Oculus controllers use two tracking methods:

- IMU (Inertial Measurement Unit, a combination of accelerometers, gyroscopes and magnetometers)

- IR tracking lights

 

IMUs are extremely fast. Oculus receives updates from them at around 500Hz (last time I looked into it). They can track all 6 degrees of movement (x,y,z,pitch,yaw,roll). However IMUs will accumulate errors over time. After a couple of seconds they will have drifted a potentially noticeable amount. So they aren't enough on their own. (The original Oculus DK1 headset used just an IMU, it could keep pitch/roll correct using gravity, but yaw would drift, causing your forward direction to change over time and need reseting)

 

The Rift-S, Quest 1 and Quest 2 have cameras that perform two functions (both 6 degrees of freedom like IMUs): Oculus Insight (tracking headset movement by observing the environment) and Oculus Constellation (tracking the controllers using IR lights).

The cameras are much slower (60Hz). Actually, they are alternating short/long exposure, so you get 30Hz high exposure (to see the room) and 30Hz low exposure (to see controller LEDs and ignore the room).

 

So what Oculus does is use IMU tracking as much as possible, with the slower camera tracking correcting drift. This means you can still move a controller when it's out of sight of all the cameras (like over your shoulder), but only for a second or so before they stop position tracking, although rotation tracking will continue.

 

The controllers talk to the headset using a non-standard bluetooth (they changed it a tiny bit so it doesn't show up to other things as a bluetooth device).

 

For completeness sake:

The Oculus Go controller and headset are purely IMU devices, no cameras. They only do rotation tracking and the yaw will drift a lot if you keep looking around.

The Oculus DK2 had an external IR camera with very narrow view, the DK2 headset had tracking LEDs in the shell.
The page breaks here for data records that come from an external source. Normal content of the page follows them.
r2SCAN gives tetragonal MgCd4O5 [I-4] an equilibrium crystal shape (ECS) elongation of 1.01, an ECS flatness of 1, a proportion of the equilibrium particle surface occupied by the dominant facet type of 62 %, a Wulff-shape surface energy Σγ_hkl A_hkl/ΣA_hkl of 1.03 J m⁻², a formation energy E_f of 5 nm NPs of -1.377 eV/atom and an equilibrium crystal shape (ECS) sphericity Ψ of 0.914.

r2SCAN0 gives monoclinic CuMg15Si8O32 [C2/m] a theoretical band gap of 5.0 eV.

r2SCAN+rVV10 predicts that the (321) surface of Zr2Si [I4/mcm] has a surface energy γ of 2.5 J m⁻².

PBEsol gives the (001) surface of MgNiIn [Fddd] (no spin) a surface energy γ of 1.1 J m⁻².

r2SCAN+U gives GdCrO4 [I41/amd] a D_calc of 5.56 g/cc and an energy relative to the most stable decomposition products of -6 meV atom⁻¹.

r2SCAN+rVV10 predicts that orthorhombic Sc11Ir4In9 [Cmmm] has a D_calc of 7.78 g/cc, an energy relative to the most stable decomposition products of 2 meV atom⁻¹, a cohesive energy of 4.95 eV/atom and a total DOS at the Fermi energy of 0.45 per eV per atom.

r2SCAN predicts that the (114) face of orthorhombic Mg3Pd3Zn2 [Immm] has a surface energy γ of 1.1 J m⁻².

r2SCAN+U gives triclinic Sr16Cu7CrO28 [P1] a volume per atom of 14 A^3/atom.

r2SCAN gives Tl2Ru2O7 pyrochlore a volume per atom of 12 A^3/atom.

r2SCAN gives tetragonal Mn4Ni15Sb [P4/mmm] a modulus of elasticity in shear of 95 GPa and a Young's modulus E of 243 GPa.

r2SCAN gives the (110) face of cubic Ca3AlO [Pm-3m] a surface energy γ of 0.9 J m⁻².

r2SCAN predicts that the (001) face of tetragonal RbCu4S3 [P4/mmm] has a workfunction of 1.3 eV.

Experiment gives Ba2TiSi2O8 (P4bm) a shear modulus of 43.3 GPa (fresnoite, 298 K, isotropic average). r2SCAN gives fresnoite (Ba2TiSi2O8) a modulus of elasticity in shear of 41 GPa and a Young's modulus E of 106 GPa.

r2SCAN predicts that the (100) face of monoclinic SrCoRuO5 [C2/c] (on: cation) (remark: with the NH3 split) has a NH3 adsorption energy (ΔE_ads) at a cationic metal or metalloid center of -1.31 eV and a cation-site adsorption energy of H2O relative to that of NH3 of 0.44 eV.

r2SCAN gives CsCl-type YbMg a formation enthalpy of -0.1 eV/atom.

LDA gives Heusler MgPd2Sb (compare: mixture) a V_LDA of 16.32 A^3/atom and a LDA formation energy of -0.617 eV/atom.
| Crystal | Space group | Functional | Remark | Electron effective mass [electron masses] |
|---|---|---|---|---|
| MgSn4Se3Te2 | Cm | GGA-PBE | doubtful: the gap is so narrow that the bands may be inverted | 0.19 |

Calculated properties

Compound	Space group	Theory	N(EF) [per eV per atom]
Hf2CoGe	Amm2	r²SCAN	0.51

The Oculus CV1 had 1-4 external IR cameras. Both headset and controllers had tracking lights.

 

Vive, Index, Windows Mixed Reality also use a combination of high speed IMUs and slow speed "other" tracking. For Vive and Index it's Lighthouse (external sweeping IR lasers) and for WMR it's headset cameras like the Quest 2, but not IR.

 

And yeah, the bot does tend to get confused. 😞

Author: Oculus Monitor,  Auto Oculus Touch,  Forum Dark Mode, Phantom Touch Remover,  X-Plane Fixer
Hardware: Threadripper 1950x, MSI Gaming Trio 2080TI, Asrock X399 Taich
Headsets: Wrap 1200VR, DK1, DK2, CV1, Rift-S, GearVR, Go, Quest, Quest 2, Reverb G2

View solution in original post

11 REPLIES 11

As far as I'm aware controller motion is tracked by cameras in the headset following IR LEDs. Button presses etc are communicated via Bluetooth.

Thank you.

Do you know if the controller moving in its own axle (spining in place) is recognized  by the camera or buy some sort of gyro located in the controller and transmitted via Bluetooth?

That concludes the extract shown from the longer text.